This trick works only in simpler environments like bootloaders or more simple kernels where system runs in default low-end video mode and there is no need to sync access to the video memory. In such systems tracing via debugging output to the display via direct writing to the video memory can be great and in many times the only tool that can be used for debugging purposes. Linux is not the case.
What techniques can be recommended from the software debugging point of view:
Try to review you driver code devoting special attention to interrupt handler and places where you disable/enable interrupts for synchronization.
Commenting out of all driver logic with gradual uncommenting can help a lot with localization of the issue.
You can try to use remote kernel debugging of your driver. I advice to try to use virtual machine for that purposes, but I'm not aware about do they allow to pass the PCI device in the virtual machine.
You can try the trick with in-memory tracing. The idea is to preallocate the memory chunk with well known virtual and physical addresses and zeroes it. Then modify your driver to write the trace data in this chunk using its virtual address. (For example, assign an unique integer value to each event that you want to trace and write '1' into the appropriate index of bytes array in the preallocated memory cell). Then when your system will hang you can simply force full memory dump generation and then analyze the memory layout packed in the dump using physical address of the memory chunk with traces. I had used this technique with VmWare Workstation VM on Windows.
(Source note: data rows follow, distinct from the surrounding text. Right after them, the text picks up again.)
Relaxed structures: P4/nmm CaHBr(001) on I-4 Cu2ZnSnS4(100)

4 cells of CaHBr(001) on 1 of Cu2ZnSnS4(100), with [110] along [010]; the film is strained by −0.7% and −0.9% in the plane and +1.1% along its normal. The learned potential PET-MAD placed the film on the substrate, for up to three pairs of terminations. DFT then relaxed up to 6 Å on each side of the interface, with the rest of the substrate held and the rest of the film rigid, and the same atoms of each slab alone.

The interface (24 Br, 24 Ca, 18 Cu, 24 H, 36 S, 9 Sn and 9 Zn atoms), relaxed in r2SCAN+rVV10:
144
Lattice="5.3958 0 0 0 10.7689 0 0 0 61.44" pbc="T T F"
S 3.938 6.584 6.724
S 1.429 9.623 6.659
Sn 2.661 8.156 7.973
Zn 5.148 5.97 8.424
Cu 0.255 10.191 8.366
Cu 2.686 2.675 9.191
S 1.24 1.166 9.517
S 4.138 4.163 9.569
S 4.058 9.38 9.648
S 1.423 6.748 9.667
Cu 2.729 5.372 10.944
Cu 0.019 8.05 10.928
Zn 2.709 10.719 10.942
Sn 0.029 2.676 11.033
S 4.102 6.687 12.244
S 1.262 9.462 12.282
S 3.975 1.28 12.407
S 1.463 4.11 12.378
Cu 0 0 13.67
Cu 2.698 2.692 13.67
Zn 0 5.385 13.67
Sn 2.698 8.077 13.67
S 1.393 1.3 14.941
S 3.968 4.085 14.975
S 1.305 6.684 15.098
S 4.125 9.469 15.063
Zn 2.698 0 16.368
Sn 0 2.692 16.368
Cu 2.698 5.385 16.368
Cu 0 8.077 16.368
S 4.091 6.684 17.639
S 1.27 9.469 17.673
S 4.003 1.3 17.796
S 1.428 4.085 17.761
Cu 0 0 19.066
Cu 2.698 2.692 19.066
Zn 0 5.385 19.066
Sn 2.698 8.077 19.066
S 1.393 1.3 20.337
S 3.968 4.085 20.371
S 1.305 6.684 20.494
S 4.125 9.469 20.459
Zn 2.698 0 21.764
Sn 0 2.692 21.764
Cu 2.698 5.385 21.764
Cu 0 8.077 21.764
S 4.091 6.684 23.034
S 1.27 9.469 23.069
S 4.003 1.3 23.191
S 1.428 4.085 23.157
Cu 0 0 24.462
Cu 2.698 2.692 24.462
Zn 0 5.385 24.462
Sn 2.698 8.077 24.462
S 1.429 1.277 25.727
S 3.93 4.109 25.75
S 4.146 9.463 25.843
S 1.291 6.68 25.883
Sn 5.357 2.664 27.079
Cu 2.632 5.336 27.177
Cu 5.369 8.048 27.188
Zn 2.725 10.738 27.186
S 3.955 6.739 28.412
S 1.373 9.361 28.427
S 4.165 1.186 28.635
S 1.246 4.131 28.564
Cu 2.712 2.678 29.024
Zn 0.205 5.938 29.65
Cu 5.205 10.205 29.673
Sn 2.743 8.146 30.11
S 1.462 6.555 31.313
S 3.987 9.658 31.361
Br 4.046 1.406 33.645
Br 1.339 3.975 33.629
Br 4.053 6.668 33.677
Br 1.333 9.451 33.694
Ca 4.04 9.421 34.93
Ca 1.344 1.344 35.018
Ca 4.042 4.021 35.026
Ca 1.345 6.711 34.953
H 2.69 2.683 36.298
H 5.393 2.683 36.3
H 0.008 5.371 36.278
H 2.681 5.371 36.277
H 2.696 8.064 36.251
H 5.387 8.064 36.254
H 2.705 10.762 36.271
H 5.377 10.761 36.272
Ca 4.042 6.728 37.55
Ca 1.343 9.406 37.54
Ca 4.042 1.327 37.58
Ca 1.344 4.033 37.587
Br 1.344 1.335 38.89
Br 4.042 4.027 38.89
Br 1.344 6.72 38.89
Br 4.042 9.412 38.89
Br 4.046 1.334 41.588
Br 1.348 4.026 41.588
Br 4.046 6.719 41.588
Br 1.348 9.411 41.588
Ca 1.347 1.333 42.918
Ca 4.045 4.026 42.918
Ca 1.347 6.718 42.918
Ca 4.045 9.41 42.918
H 2.693 2.681 44.222
H 5.393 2.677 44.222
H 2.695 5.369 44.222
H 5.391 5.373 44.222
H 2.693 8.066 44.222
H 5.393 8.062 44.222
H 2.695 10.754 44.222
H 5.391 10.758 44.222
Ca 4.042 1.335 45.525
Ca 1.344 4.027 45.525
Ca 4.042 6.72 45.525
Ca 1.344 9.412 45.525
Br 1.344 1.335 46.855
Br 4.042 4.027 46.855
Br 1.344 6.72 46.855
Br 4.042 9.412 46.855
Br 4.046 1.334 49.552
Br 1.348 4.026 49.552
Br 4.046 6.719 49.552
Br 1.348 9.411 49.552
Ca 1.341 1.335 50.869
Ca 4.039 4.027 50.869
Ca 1.341 6.72 50.869
Ca 4.039 9.412 50.869
H 2.694 2.683 52.171
H 5.388 2.679 52.172
H 2.69 5.371 52.172
H 5.392 5.375 52.171
H 2.694 8.067 52.171
H 5.388 8.063 52.172
H 2.69 10.755 52.172
H 5.392 10.759 52.171
Ca 4.042 1.338 53.466
Ca 1.344 4.03 53.466
Ca 4.042 6.723 53.466
Ca 1.344 9.415 53.466
Br 1.345 1.339 54.836
Br 4.043 4.032 54.836
Br 1.345 6.724 54.836
Br 4.043 9.416 54.836

The strained slab of P4/nmm CaHBr(001) alone (24 Br, 24 Ca and 24 H atoms), relaxed in r2SCAN+rVV10:
72
Lattice="5.3958 0 0 0 10.7689 0 0 0 34.56" pbc="T T F"
Br 4.042 1.334 6.664
Br 1.344 4.026 6.664
Br 4.041 6.718 6.666
Br 1.343 9.41 6.667
Ca 1.343 1.335 8.033
Ca 4.041 4.026 8.033
Ca 1.343 6.719 8.032
Ca 4.041 9.411 8.032
H 2.692 2.676 9.329
H 5.392 2.677 9.33
H 2.693 5.369 9.329
H 5.39 5.368 9.329
H 2.693 8.061 9.329
H 5.391 8.062 9.329
H 2.693 10.754 9.329
H 5.391 10.753 9.329
Ca 4.043 1.33 10.631
Ca 1.345 4.024 10.632
Ca 4.043 6.716 10.63
Ca 1.345 9.407 10.63
Br 1.347 1.329 11.95
Br 4.045 4.021 11.95
Br 1.347 6.713 11.95
Br 4.045 9.406 11.95
Br 4.05 1.328 14.648
Br 1.352 4.02 14.648
Br 4.05 6.713 14.648
Br 1.352 9.405 14.648
Ca 1.351 1.327 15.978
Ca 4.049 4.02 15.978
Ca 1.351 6.712 15.978
Ca 4.049 9.404 15.978
H 0.001 2.671 17.282
H 2.697 2.675 17.282
H 2.699 5.363 17.282
H 5.395 5.367 17.282
H 0.001 8.056 17.282
H 2.697 8.06 17.282
H 2.699 10.748 17.282
H 5.395 10.752 17.282
Ca 4.045 1.329 18.585
Ca 1.348 4.021 18.585
Ca 4.045 6.714 18.585
Ca 1.348 9.406 18.585
Br 1.347 1.329 19.915
Br 4.045 4.021 19.915
Br 1.347 6.713 19.915
Br 4.045 9.406 19.915
Br 4.05 1.328 22.612
Br 1.352 4.02 22.612
Br 4.05 6.713 22.612
Br 1.352 9.405 22.612
Ca 1.345 1.329 23.928
Ca 4.043 4.021 23.928
Ca 1.345 6.713 23.928
Ca 4.043 9.406 23.928
H 2.697 2.676 25.231
H 5.391 2.673 25.232
H 0 5.369 25.231
H 2.693 5.365 25.232
H 2.697 8.061 25.231
H 5.391 8.057 25.232
H 2.693 10.749 25.232
H 0 10.753 25.231
Ca 4.046 1.332 26.526
Ca 1.348 4.024 26.526
Ca 4.046 6.717 26.526
Ca 1.348 9.409 26.526
Br 1.349 1.333 27.896
Br 4.046 4.025 27.896
Br 1.349 6.718 27.896
Br 4.046 9.41 27.896

The interface (24 Br, 24 Ca, 18 Cu, 24 H, 36 S, 9 Sn and 9 Zn atoms), relaxed in r2SCAN+rVV10:
144
Lattice="5.3958 0 0 0 10.7689 0 0 0 60.48" pbc="T T F"
S 1.843 4.797 6.557
S 3.369 6.274 6.661
Sn 2.123 8.341 7.772
Zn 5.387 5.524 7.947
Cu 2.264 3.329 8.147
Cu 0.347 10.395 8.537
S 1.499 1.409 9.08
S 4.068 4.079 9.232
S 4.008 9.297 9.245
S 1.252 6.74 9.456
Zn 2.773 10.751 10.543
Sn 0.036 2.68 10.635
Cu 2.706 5.37 10.55
Cu 5.345 8.118 10.698
S 4.066 6.667 11.902
S 1.294 9.521 11.912
S 4.011 1.289 12.028
S 1.458 4.083 12.011
Cu 0 0 13.308
Cu 2.698 2.692 13.308
Zn 0 5.385 13.308
Sn 2.698 8.077 13.308
S 1.393 1.3 14.578
S 3.968 4.085 14.613
S 1.305 6.684 14.735
S 4.125 9.469 14.7
Zn 2.698 0 16.005
Sn 0 2.692 16.005
Cu 2.698 5.385 16.005
Cu 0 8.077 16.005
S 4.091 6.684 17.276
S 1.27 9.469 17.311
S 4.003 1.3 17.433
S 1.428 4.085 17.398
Cu 0 0 18.703
Cu 2.698 2.692 18.703
Zn 0 5.385 18.703
Sn 2.698 8.077 18.703
S 1.393 1.3 19.974
S 3.968 4.085 20.008
S 1.305 6.684 20.131
S 4.125 9.469 20.096
Zn 2.698 0 21.401
Sn 0 2.692 21.401
Cu 2.698 5.385 21.401
Cu 0 8.077 21.401
S 4.091 6.684 22.672
S 1.27 9.469 22.706
S 4.003 1.3 22.829
S 1.428 4.085 22.794
Cu 0 0 24.099
Cu 2.698 2.692 24.099
Zn 0 5.385 24.099
Sn 2.698 8.077 24.099
S 1.39 1.284 25.367
S 3.939 4.083 25.392
S 1.323 6.682 25.503
S 4.103 9.522 25.488
Cu 0.077 8.176 26.722
Sn 5.344 2.654 26.751
Cu 2.7 5.412 26.823
Zn 2.611 10.74 26.843
S 4.186 6.757 27.904
S 1.35 4.059 28.108
S 1.419 9.306 28.181
S 3.91 1.359 28.317
Cu 5.117 10.416 28.931
Cu 3.091 3.226 29.216
Zn 0.081 5.548 29.369
Sn 3.357 8.385 29.608
S 2.051 6.284 30.608
S 3.593 4.768 30.661
Br 4.15 1.495 32.779
Br 1.494 9.618 32.767
Br 1.358 4.115 33.001
Br 4.272 7.021 32.991
Ca 1.462 1.497 34.227
Ca 4.133 4.198 34.18
Ca 1.509 6.927 34.186
Ca 4.189 9.642 34.235
H 0.133 0.182 35.5
H 2.825 0.183 35.496
H 0.087 2.845 35.503
H 2.822 2.851 35.491
H 0.124 5.571 35.483
H 2.827 5.57 35.47
H 0.17 8.29 35.499
H 2.83 8.283 35.49
Ca 4.17 1.536 36.815
Ca 1.464 4.221 36.758
Ca 4.188 6.915 36.764
Ca 1.485 9.602 36.818
Br 1.478 1.53 38.106
Br 4.176 4.222 38.106
Br 1.478 6.915 38.106
Br 4.176 9.607 38.106
Br 4.18 1.529 40.804
Br 1.482 4.221 40.804
Br 4.18 6.914 40.804
Br 1.482 9.606 40.804
Ca 1.481 1.528 42.134
Ca 4.179 4.221 42.134
Ca 1.481 6.913 42.134
Ca 4.179 9.605 42.134
H 0.13 0.184 43.438
H 2.83 0.18 43.438
H 0.132 2.872 43.438
H 2.828 2.876 43.438
H 0.13 5.569 43.438
H 2.83 5.564 43.438
H 0.132 8.257 43.438
H 2.828 8.261 43.438
Ca 4.176 1.53 44.741
Ca 1.478 4.223 44.741
Ca 4.176 6.915 44.741
Ca 1.478 9.607 44.741
Br 1.478 1.53 46.071
Br 4.176 4.222 46.071
Br 1.478 6.915 46.071
Br 4.176 9.607 46.071
Br 4.18 1.529 48.768
Br 1.482 4.221 48.768
Br 4.18 6.914 48.768
Br 1.482 9.606 48.768
Ca 1.475 1.53 50.084
Ca 4.173 4.222 50.084
Ca 1.475 6.915 50.084
Ca 4.173 9.607 50.084
H 0.13 0.185 51.387
H 2.824 0.182 51.388
H 0.126 2.874 51.388
H 2.828 2.877 51.387
H 0.13 5.57 51.387
H 2.824 5.566 51.388
H 0.126 8.258 51.388
H 2.828 8.262 51.387
Ca 4.177 1.533 52.682
Ca 1.479 4.225 52.682
Ca 4.177 6.918 52.682
Ca 1.479 9.61 52.682
Br 1.479 1.534 54.052
Br 4.177 4.227 54.052
Br 1.479 6.919 54.052
Br 4.177 9.611 54.052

When the system had hanged I just pause a VM instance and looked to the appropriate .vmem file that contains raw memory latout of the physical memory of the VM instance. Not sure that this trick will work easy or even will work at all on Linux, but I would try it.
Finally, you can try to trace the messages on the PCI bus, but I'm not an expert in this field and not sure do it can help in your case or not.
In general kernel debugging is a quite tricky task, where a lot of tricks in use and all they works only for a specific set of cases. :(
I would put a logic analyzer on the bus lines (on FPGA you could use chipscope or similar). You'll then be able to tell which access is in cause (and fix the hardware). It will be useful anyway in order to debug or analyze future issues.
Another way would be to use the kernel crash dump utility which saved me some headaches in the past. But depending your Linux distribution requires installing (available by default in RH). See http://people.redhat.com/anderson/crash_whitepaper/
There isn't really anything that is run before your init. Bus enumeration is done at boot, if that goes by without a hitch the earliest cause for freezing should be something in your driver init AFAIK.
You should be able to see printks as they are printed, they aren't buffered and should not get lost. That's applicable only in situations where you can directly see kernel output, such as on the text console or over a serial line. If there is some other application in the way, like displaying the kernel logs in a terminal in X11 or over ssh, it may not have a chance to read and display the logs before the computer freezes.
If for some other reasons the printks still do not work for you, you can instead have your init function return early. Just test and move the return to later in the init until you find the point where it crashes.
It's hard to say what is causing your freezes, but interrupts is one of those things I would look at first. Make sure the device really doesn't signal interrupts until the driver enables them (that includes clearing interrupt enables on system reset) and enable them in the driver only after all handlers are registered (also, clear interrupt status before enabling interrupts).
Second thing to look at would be bus master transfers, same thing applies: Make sure the device doesn't do anything until it's asked to and let the driver make sure that no busmaster transfers are active before enabling busmastering at the device level.
The fact that the kernel gets stuck as soon as you install your driver module makes me wonder if any other driver (built in to kernel?) is already driving the device. I made this mistake once which is why i am asking. I'd look for the string "kernel driver in use" in the output of 'lspci' before installing the module. In any case, your printk's should be visible in dmesg output.
in addition to Claudio's suggestion, couple more debug ideas:
1. try kgdb (https://www.kernel.org/doc/htmldocs/kgdb/EnableKGDB.html)
2. use JTAG interfaces to connect to debug tools (these i think vary between devices, vendors so you'll have to figure out which debug tools you need to the particular hardware)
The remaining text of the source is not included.